At the time of the fuel supplier’s bankruptcy, which came up very suddenly, like a rogue wave, in late 2014, shipowners were not sure who they should pay, and monies went into escrow. The OW Bunkers cases are highly nuanced, with lawyers parsing the finer points of agency law, international bankruptcy law, jurisdictions and maritime liens. But the central issue in the US cases has been whether those funds should go to suppliers of the ships’ bunkers, or whether they should go to financial institutions who had lent money to various affiliates of OW.

Read more: The latest OW Bunker ruling explained

The case here concerned four Cosco vessels that received fuel (considered to be a “necessary”) in US Gulf ports. As detailed in court documents, the orders to actually purchase fuel for the Cosco vessels came through a lengthy chain of intermediaries, including within the OW Bunkers sphere, rather than directly from Cosco to NuStar.

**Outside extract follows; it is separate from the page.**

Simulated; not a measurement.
{"formula": "Au4InSn2Sb", "space_group": "I4/mmm", "property": "relaxed structure and formation energy", "method": {"name": "r²SCAN", "program": "dft", "known_error": "On alloys and other crystals with few anions or none in our tests, it missed measured formation enthalpies by 0.05 eV per atom and volumes by 1.5% on average. Its competing phases and elements may have used any of our builds. Put on one zero, their energies agreed within 0.13 meV per atom in nine of ten, but about one magnetic run in fifty ended in another state."}, "notes": ["A learned potential took the relaxation's first steps, and DFT finished it. No distortion of lower symmetry was looked for, except any that an order of spins or orbitals brings, so the crystal may be unstable against one.", "The values with spin–orbit coupling rest on a further run, with no atom moved. All the others leave it out.", "The hull is built from a list of measured and predicted phases of these elements, in the same method. Most of those were relaxed by a learned potential and then loosely by DFT, which in a few left the potential's cell as it was.", "In our tests the cohesive energies of 22 transition metals missed by 0.4 eV per atom on average, and a compound carries its elements' errors in proportion.", "The states at the Fermi level are averaged over about 0.1 eV.", "A label such as Au1 counts that element's sites, in the structure's order.", "Our list of phases has no other structure of this formula, so none was compared.", "r²SCAN puts grey tin, the reference for Sn, about 0.1 eV per atom too far below white tin, the metal (against the real difference in Mehl et al., arXiv:2010.07168). So a metal's formation energy can be about 0.1 eV too high for each Sn atom, as our fit to measured intermetallics also finds, with a wide scatter. That changes its energy above the hull only where elemental Sn is a competing phase."], "structure": {"cell": {"a": 5.695, "c": 11.356}, "sites": [["Au", "4c", 0, 0.5, 0], ["Au", "4e", 0, 0, 0.246], ["In", "2a", 0, 0, 0], ["Sn", "4d", 0, 0.5, 0.25], ["Sb", "2b", 0, 0, 0.5]], "relaxed_in": "r²SCAN", "before_relaxation": {"source": "a calculated one from the Alexandria database", "space_group": "I4/mmm", "cell": {"a": 5.796, "c": 11.362}, "sites": [["Au", "4c", 0, 0.5, 0], ["Au", "4e", 0, 0, 0.2484], ["In", "2a", 0, 0, 0], ["Sn", "4d", 0, 0.5, 0.25], ["Sb", "2b", 0, 0, 0.5]]}}, "values": {"formation_energy_eV_per_atom": -0.106, "energy_above_hull_meV_per_atom": 45, "cohesive_energy_eV_per_atom": 3.25, "band_gap_eV": 0.0, "states_at_fermi_level_per_eV_per_atom": 0.39, "unenhanced_sommerfeld_coefficient_mJ_per_K2_per_mol_of_atoms": 0.92, "density_g_per_cm3": 11.38, "volume_Å3_per_atom": 23.02, "magnetic_order": "none", "formation_energy_with_spin_orbit_eV_per_atom": -0.103, "band_gap_with_spin_orbit_eV": 0.0, "states_at_fermi_level_with_spin_orbit_per_eV_per_atom": 0.39, "dimensions_of_bonding": 3, "is_polar": false, "nearest_neighbours_Å": {"Au–In": 2.79, "Au–Sn": 2.84, "Au–Sb": 2.85}, "neighbours": {"Au1": "2 Sn at 2.84 Å, 2 In at 2.85 Å and 2 Sb at 2.85 Å", "Au2": "1 In at 2.79 Å, 4 Sn at 2.85 Å and 1 Sb at 2.88 Å", "In": "6 Au (2 at 2.79 and 4 at 2.85 Å) [octahedron]", "Sn": "6 Au (2 at 2.84 and 4 at 2.85 Å) [octahedron]", "Sb": "6 Au (4 at 2.85 and 2 at 2.88 Å) [octahedron]"}, "shortest_distances_of_other_pairs_Å": {"Au–Au": 3.99}, "lowest_mixture_of_other_formulas": [{"formula": "Au2InSn", "space_group": "P2_1/m", "share_of_atoms": 0.5, "formation_energy_eV_per_atom": -0.214, "structure_is_from": "Alexandria"}, {"formula": "AuSn", "space_group": "P6_3/mmc", "share_of_atoms": 0.25, "formation_energy_eV_per_atom": -0.13, "structure_is_from": "the Materials Project"}, {"formula": "AuSb2", "space_group": "Pa-3", "share_of_atoms": 0.188, "formation_energy_eV_per_atom": -0.059, "structure_is_from": "the Materials Project"}, {"formula": "Au", "share_of_atoms": 0.062}], "energy_above_that_mixture_meV_per_atom": 45}, "notes_on_the_results": {"notes": ["The formation energy is relative to fcc Au, tetragonal In, grey Sn and rhombohedral Sb.", "No lower state came from starting with parallel spins."]}, "run_times": {"relaxation_and_ground_state": ["The learned potential PET-MAD, first guess at the structure, which DFT may not use (8 atoms): 14 s on 4 vCPUs (AMD EPYC).", "r²SCAN single point, 5 runs (8 atoms): from 6 s (200 k-points, light settings) to 12 s (200 k-points, spin-polarised, light settings) on 4 vCPUs (AMD EPYC), summing to 50 s.", "r²SCAN relaxation (8 atoms, 200 k-points, 4 steps): 16 s on 4 vCPUs (AMD EPYC).", "r²SCAN relaxation (8 atoms, 432 k-points, 4 steps): 6 s on 16 vCPUs (AMD EPYC).", "r²SCAN single point with band energies (8 atoms, 245 k-points, bands at 105 k-points): 17 s on 4 vCPUs (AMD EPYC).", "r²SCAN single point with density of states (8 atoms, 5×5×5 k-mesh, 10×10×10 k-mesh for the density of states): 19 s on 4 vCPUs (AMD EPYC).", "r²SCAN+SOC single point with density of states (8 atoms, 5×5×5 k-mesh, 10×10×10 k-mesh for the density of states): 19 s on 16 vCPUs (AMD EPYC).", "Together these used 14 vCPU-minutes."]}}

In an important ruling handed down in mid -January by the “Fifth Circuit Appeals Court” in Texas, the lenders have prevailed. In the face of challenges from Texas-based fuel supplier NuStar, the Appeals Court affirmed the ruling of the lower court- The US District Court for the Southern District of Texas, that a lender group, led by ING Bank, had valid maritime liens and that, in this case- NuStar did not.

In making decisions, the various US District Courts, and the Appeals Courts will look at the facts presented, but also at the actions of courts in different US geographies. Bruce Paulsen, Partner at law firm Seward & Kissel LLP, representing ING Bank, told Seatrade Maritime, “The standard has been set- this is the last appeal that’s been handed down by multiple Appeals Courts- they’ve all gone the same way.”

Paulsen explained that half a dozen courts, some rendering opinions where multiple cases have been joined together, have now ruled the same way. “The bottom line,” he said,”… is that physical suppliers who do not have a direct connection with the party ordering the necessaries do not have a lien. The law is now clear.”